Series: The Thorn Chronicles #1
Author: Kimberly Loth
Publisher: Independent (CreateSpace)
Publishing date: May 1st, 2914
Purchase Link: Amazon.co.cuk
Synopsis: Trapped in a dark cult, sixteen-year-old Naomi Aren has lived a quiet, albeit unhappy, life nestled deep in the hills of the Ozarks. With uncut hair, denim skirts, and only roses for friends, Naomi seldom questions why her life is different from other kids at school. Until the day her abusive father, who is also the cult’s leader, announces her wedding. Naomi must marry Dwayne Yerdin, a bully who reeks of sweat and manure and is the only one person who scares her worse than her father. Then she meets Kai, the mysterious boy who brings her exotic new roses and stolen midnight kisses.
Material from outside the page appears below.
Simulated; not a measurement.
{"formula": "ZrPd", "space_group": "Cmcm", "property": "relaxed structure and ground state", "method": {"name": "vdW-DF-cx", "program": "VASP 6.6.1", "in_general": "The crystal is relaxed with density functional theory in VASP, a plane-wave PAW code, using vdW-DF-cx, a nonlocal van der Waals functional, with spin. DFT starts from a learned potential's guess (PET-MAD or PET-OMat) where that lies near the starting structure, and from the starting structure too where the guess goes far. A few collinear magnetic orders are tried wherever a moment survives, and the relaxation keeps the starting symmetry unless such an order lowers it. All this is at 0 K, for perfectly ordered crystals, without zero-point energy, spin–orbit coupling or a Hubbard U. VASP gives the energies, forces and stresses, and our own optimiser moves the atoms and the cell, with the stress corrected for the finite cutoff."}, "values": {"volume_Å3_per_atom": 18.59, "density_g_per_cm3": 8.83, "formation_energy_eV_per_atom": -0.672, "band_gap_eV": 0.0, "magnetic_order": "none"}, "structure": {"cell": {"a": 3.324, "b": 10.308, "c": 4.341}, "sites": [["Zr", "4c", 0, 0.1418, 0.25], ["Pd", "4c", 0, 0.4117, 0.25]], "relaxed_in": "vdW-DF-cx", "starting_structure": "a calculated one from the Materials Project", "before_relaxation": {"space_group": "Cmcm", "cell": {"a": 3.377, "b": 10.417, "c": 4.333}, "sites": [["Zr", "4c", 0, 0.1408, 0.25], ["Pd", "4c", 0, 0.4108, 0.25]]}}, "notes_on_the_results": {"notes": ["Relaxed ZrPd: space group Cmcm, 4 atoms in the primitive cell, 18.59 Å³ per atom, 8.83 g/cm³", "Neighbours: Zr has 7 Pd (1 at 2.78, 4 at 2.79 and 2 at 2.90 Å) and 6 Zr (2 at 3.32 and 4 at 3.53 Å). Pd has 7 Zr (1 at 2.78, 4 at 2.79 and 2 at 2.90 Å) and 4 Pd (2 at 2.83 and 2 at 3.32 Å).", "Formation energy: −0.672 eV per atom, from hcp Zr (space group P6_3/mmc) and fcc Pd (space group Fm-3m).", "Magnetism: no moments. No lower state came from starting with parallel spins.", "Band gap (vdW-DF-cx): none, so it is a metal. The density of states at the Fermi level, averaged over about 0.1 eV, is 0.69 per eV per atom."]}, "run_times": {"this_calculation": ["VASP, vdW-DF-cx single point, 3 runs (4 atoms, light settings): from 23 s (72 k-points, spin-polarised) to 61 s (320 k-points, spin-polarised) on 16 vCPUs, summing to 2.3 min.", "The learned potential PET-OMat, finite-difference Hessian to precondition DFT's relaxation, 2 runs (4 atoms): 7 to 9 s each on 4 vCPUs (Intel Xeon).", "VASP, vdW-DF-cx relaxation, 2 runs (4 atoms): 7.4 min (1,536 k-points, 5 steps) and 17 min (240 k-points, 13 steps) on 16 vCPUs.", "VASP, vdW-DF-cx single point with band energies (4 atoms, 576 k-points, bands at 256 k-points): 72 s on 16 vCPUs (Intel Xeon).", "Together these used 7.4 vCPU-hours."]}}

I did have mixed expectations for this book. Whenever a book deals with cult life and takes up the theme of cults in our modern society I am always hesitant to pick up the book. The first few chapters were slow and the world was not properly established, in a way that imposed Naomi’s confusion on to the reader. It could be a good or a bad thing, and at certain points I was tempted to put the book down.
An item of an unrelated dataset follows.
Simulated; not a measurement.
{"formula": "Rb4NaMg3F12", "space_group": "Im-3m", "property": "electric field gradients and quadrupole couplings", "method": {"name": "r²SCAN", "program": "dft", "known_error": "In our tests on 74 crystals, none a known magnet or with a U, 83 quadrupole couplings lay typically 10% from the measured ones, but small ones can be far off, and in four salts with nearly degenerate d orbitals Fe's Mössbauer splittings were mostly 1.6 to 3 times too large."}, "notes": ["The gradients are for atoms at rest. Vzz is the tensor's principal value of largest size. A coupling is the size of eQVzz/h, for the isotope's tabulated quadrupole moment Q (Stone, IAEA, INDC(NDS)-0833, 2021). A site's number counts its element's sites in the structure's order.", "The gradients are those of the magnetic state, whose order, uneven filling of the orbitals or slight distortion can give a site a gradient or an asymmetry that the structure's symmetry forbids. Where it makes a site's atoms differ, the largest is given. An NQR line leaves out the hyperfine field of that order, which would split it.", "The remaining notes are on the crystal's structure and ground state.", "Without a U, r²SCAN can turn an insulating oxide or halide with moments into a metal.", "r²SCAN can give a metal moments that are too large, or that the real one lacks, and can choose the wrong order."], "caution": "Some of these results are doubtful; see the notes after them.", "structure": {"cell": {"a": 8.288}, "sites": [["Rb", "8c", 0.25, 0.25, 0.25], ["Na", "2a", 0, 0, 0], ["Mg", "6b", 0, 0.5, 0.5], ["F", "12d", 0.25, 0, 0.5], ["F", "12e", 0.2686, 0, 0]], "relaxed_in": "r²SCAN", "starting_structure": "a calculated one from the Alexandria database"}, "values": {"sites": {"Rb": {"Vzz_1e21_V_per_m2": 0.18, "asymmetry": 0.0, "isotope": "87Rb", "quadrupole_coupling_size_MHz": 0.568, "highest_NQR_line_MHz": 0.284}, "Na": {"Vzz_1e21_V_per_m2": 0.0}, "Mg": {"Vzz_1e21_V_per_m2": -2.3, "asymmetry": 0.0, "Vzz_axis": "along ⟨100⟩ (towards a neighbouring F)", "isotope": "25Mg", "quadrupole_coupling_size_MHz": 11.1, "highest_NQR_line_MHz": 3.33}, "F1": {"Vzz_1e21_V_per_m2": 3.22, "asymmetry": 0.0}, "F2": {"Vzz_1e21_V_per_m2": -0.11, "asymmetry": 0.0}}}, "ground_state": {"method": "r²SCAN", "program": "dft", "energy_above_hull_meV_per_atom": 25, "magnetic_order": "ferromagnetic", "kind_of_order_is_decided_in_this_method": false}, "notes_on_the_results": {"notes": ["Among the atoms of Mg, Vzz lies along 3 different directions.", "At Rb, F1 and F2, a coarser mesh of k-points may change the gradient by up to a quarter, or by 0.04 × 10²¹ V/m² where it is small.", "The remaining notes are on the crystal's structure and ground state.", "The magnetic order is undecided, since the lowest states are too close to rank with confidence.", "The ground state's Fermi level lies less than 0.1 eV below a gap of about 8.2 eV, with 1 hole between them for every 20 atoms. A functional without exact exchange, or a high symmetry, can spread out a carrier that the real crystal traps."]}, "run_times": {"this_property": ["r²SCAN single point with electric field gradients, 2 runs (20 atoms, spin-polarised): 29 s (9×9×9 k-mesh) and 29 s (7×7×7 k-mesh) on 16 vCPUs (Intel Xeon)."]}}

What kept me reading was the small snippets at the beginning of each chapter. A retrospective Naomi described each following chapter through the use of roses. It was done in a very beautiful and poetic way. They indulged my interest long enough for the plot to dawn and for Naomi to grow on me so that I stuck with the book to the very end.
After reading about 25% of the book, the story starts to make sense, and the red thread is visible leading the reader to pick up the pieces of the puzzle. Sometime’s Naomi is a bit slow to piece things together, but that helps to give her a more humane quality. She makes mistakes.
Through I am not completely sold on the love triangle (personally I do not like love triangles). Her love for Kai seems to be more an overreacting to a damsel in distress scenario, while her compassion for Puck seems more sentience and is much better developed. And honestly, Puck seems to have her best interests in mind too.
Ruth was a character I appreciated, and -SPOILER ALLERT– because of her death I wish that she had a bigger significance. A well-timed death is something I always appreciate, but Ruth’s death seems a bit in vain, it didn’t have enough flare around it. SPOILER DONE.
While reading the book I tried to anticipate the end, and I thought I had it all figured out, but then plot twist. The small twist towards the end was a pleasant surprise I appreciated very much. In retrospect it gave the whole story a kind of edge it needed. One more thing I appreciated very much; the book did not end on a cliffhanger, it could very well stand as a standalone book: well done!